Australian scientists at the University of New England (Armidale, NSW) cooperated with the Norwegian University of Life Sciences to study if the extent and method of grinding sorghum prior to inclusion in complete pelleted broiler chicken diets affects broiler gut development and performance.
A broiler experiment was conducted to examine the effects of sorghum particle size and milling type on the performance, nitrogen corrected apparent metabolisable energy (AMEn), digestive tract development, digesta pH, duodenal digesta particle size and digesta passage rate.

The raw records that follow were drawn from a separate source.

crystal  space group  theory  result
CuPt-ordered GaAs0.5P0.5  -  DFT-r2SCAN  mean on site force constant (Ga) 162 N/m; mean on site force constant (As) 196 N/m; mean on site force constant (P) 189 N/m
Ag2In2Te3S  C2  r2SCAN+rVV10  mean on site force constant (Ag) 49 N/m; mean on site force constant (In) 122 N/m; mean on site force constant (Te) 110 N/m; mean on site force constant (S) 120 N/m
CsCl-type TlNd  -  DFT-r2SCAN  mean on site force constant (Nd) 72 N/m; mean on site force constant (Tl) 53 N/m
ordered CdSe0.5S0.5  P3m1  r2SCAN+rVV10  mean on site force constant (Cd) 93 N/m; mean on site force constant (Se) 125 N/m; mean on site force constant (S) 119 N/m
YCu2F6  C2/m  DFT-r2SCAN  mean on site force constant (Y) 202 N/m; mean on site force constant (Cu) 136 N/m; mean on site force constant (F) 90 N/m
BaTbAgTe3 (barium terbium silver telluride)  Cmcm  r2SCAN+rVV10  mean on site force constant (Ag) 55 N/m; mean on site force constant (Ba) 51 N/m; mean on site force constant (Tb) 86 N/m; mean on site force constant (Te) 84 N/m
Gd2SCl4  C2/c  DFT-r2SCAN  mean on site force constant (Gd) 125 N/m; mean on site force constant (S) 123 N/m; mean on site force constant (Cl) 65 N/m
Pb2CdI6 (lead cadmium iodide)  P-31m  r2SCAN+rVV10  mean on site force constant (Pb) 56 N/m; mean on site force constant (Cd) 44 N/m; mean on site force constant (I) 44 N/m
EuSnF7 (europium tin fluoride)  P2_1  DFT-r2SCAN  mean on site force constant (Eu) 246 N/m; mean on site force constant (Sn) 568 N/m; mean on site force constant (F) 126 N/m
SrAl2Se4 (strontium aluminum selenide)  Cccm  r2SCAN+rVV10  mean on site force constant (Sr) 55 N/m; mean on site force constant (Al) 178 N/m; mean on site force constant (Se) 125 N/m
C14 Be2Mo  -  DFT-r2SCAN  mean on site force constant (Mo) 278 N/m; mean on site force constant (Be) 145 N/m
Zr-Sn compound Zr5Sn3  P6_3/mcm  DFT-r2SCAN  mean on site force constant (Zr) 142 N/m; mean on site force constant (Sn) 158 N/m
C15 Cr2Ti  -  DFT-r2SCAN  mean on site force constant (Ti) 171 N/m; mean on site force constant (Cr) 207 N/m
MnSnP2O8  P2_1/m  r2SCAN+U  mean on site force constant (Mn) 153 N/m; mean on site force constant (Sn) 416 N/m; mean on site force constant (P) 999 N/m; mean on site force constant (O) 347 N/m
Cu2OCl2  Fddd  DFT-r2SCAN  mean on site force constant (Cu) 176 N/m; mean on site force constant (O) 206 N/m; mean on site force constant (Cl) 86 N/m
Ti2Sn3O10 (titanium tin oxide)  Cmm2  DFT-r2SCAN  mean on site force constant (Ti) 285 N/m; mean on site force constant (Sn) 414 N/m; mean on site force constant (O) 224 N/m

Complete pelleted diets with identical botanical and chemical composition containing 750 g/kg whole sorghum (WS), sorghum ground through hammer mill with 1 mm and 3 mm screen (HM1 and HM3) and sorghum ground on a roller mill with 0.15 mm spacing (RM0.15), were made.

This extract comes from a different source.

formula	system	functional	remark	clamped static relative permittivity perpendicular to the c axis	low-frequency dielectric constant for E ∥ c, clamped cell
(Ca, Ti)-codoped w-AlN with Ca on 16.7% and Ti on 16.7% of cation sites	stress-free, one quasi-random Al32Ca8Ti8N48 cell	hybrid DFT (HSE06)	-	9.97	13.23
beryllium-doped wurtzite ZnO (8.33% of cation sites)	stress-free, one quasi-random Zn44Be4O48 cell	r²SCAN+rVV10	not checked against measurements	8.62	9.44
wurtzite AlN with Ca on 12.5% of the cation sites and Ge on 12.5% of the cation sites	stress-free, one quasi-random Al36Ca6Ge6N48 cell	DFT (r2SCAN)	-	8.88	9.91
indium-doped wurtzite AlN (33.3% of cation sites)	(0001) film at +2% biaxial strain, one quasi-random Al32In16N48 cell	DFT (r2SCAN)	not checked against measurements	9.61	10.96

Sorghum for diets HM3 and RM0.15 were milled to approximately the same mean particle size.
Diet WS resulted in poorer weight gain and feed conversion ratio (FCR) than the other diets from 11 to 21 days of age, while diet RM0.15 resulted in improved FCR.

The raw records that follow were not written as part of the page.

First-principles data

Compound & Symmetry & Case & Functional & Mean transverse strain [%] \\
\hline
InAl4PAs4 & R3m, No. 160 & -0.75% uniaxial strain along [0001] & r2SCAN meta-GGA & 0.157 \\
Co3N & P6322, No. 182 & +0.75% uniaxial strain along [0001] & r2SCAN meta-GGA & -0.267 \\
La2O2Te & I4/mmm, No. 139 & +1.5% uniaxial strain along [110] & r2SCAN meta-GGA & -0.380 \\
chalcopyrite CuInSe2 & I-42d & -0.8% uniaxial strain along [110] & r2SCAN meta-GGA & 0.257 \\
Co2PdPt5 & I4/mmm & +2.4% uniaxial strain along [001] & r2SCAN meta-GGA & -0.801 \\
ordered GaP0.5Sb0.5 & P3m1, No. 156 & +1% uniaxial strain along [1-100] & r2SCAN meta-GGA & -0.207 \\
TaVWRu & P4mm, No. 99 & -3% uniaxial strain along [110] & r2SCAN meta-GGA & 1.060 \\
Hg2Zn4S3Se3 & P3m1 & +1% uniaxial strain along [0001] & HSE06 hybrid DFT & -0.275 \\
GeSiO4 & I41md & +1% uniaxial strain along [110] & r2SCAN meta-GGA & -0.301 \\
ordered Ba0.75Ca0.25Se & P4/mmm, No. 123 & -1.5% uniaxial strain along [110] & r2SCAN meta-GGA & 0.213 \\
Ag2InSnSb2 & R3m, No. 160 & -2.25% uniaxial strain along [0001] & r2SCAN meta-GGA & 0.845 \\
Be4CdTe5 & I-4m2 & -0.8% uniaxial strain along [001] & HSE06 hybrid DFT & 0.255 \\
RhAg4 & I4/m & +1.2% uniaxial strain along [001] & r2SCAN meta-GGA & -0.480 \\
B2AsSb & R3m, No. 160 & -3% uniaxial strain along [1-100] & r2SCAN meta-GGA & 0.456 \\
MgCd4S2Se3 & R3m, No. 160 & -3% uniaxial strain along [0001] & r2SCAN meta-GGA & 0.936 \\
In5AlP4Sb2 & P3m1, No. 156 & +1.5% uniaxial strain along [1-100] & r2SCAN meta-GGA & -0.432 \\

Apparent MEn determined between 25 and 28 days of age, however, was higher for diet WS than for the other diets.
This was possibly due to a longer adaptation time to a larger feed particle size, as indicated by a lower pH in the gizzard and smaller duodenal digesta particle size for this diet.
Diet HM1 gave similar performance as diet HM3, but resulted in a significantly smaller gizzard, a higher pH of the gizzard content, a lower pH of the duodenal content and larger particles in the duodenal contents, thus indicating that gizzard development and activity were compromised by this diet.
Total tract passage rate of the liquid phase marker was slower in the WS fed birds, but there were no differences in solid phase marker excretion rates.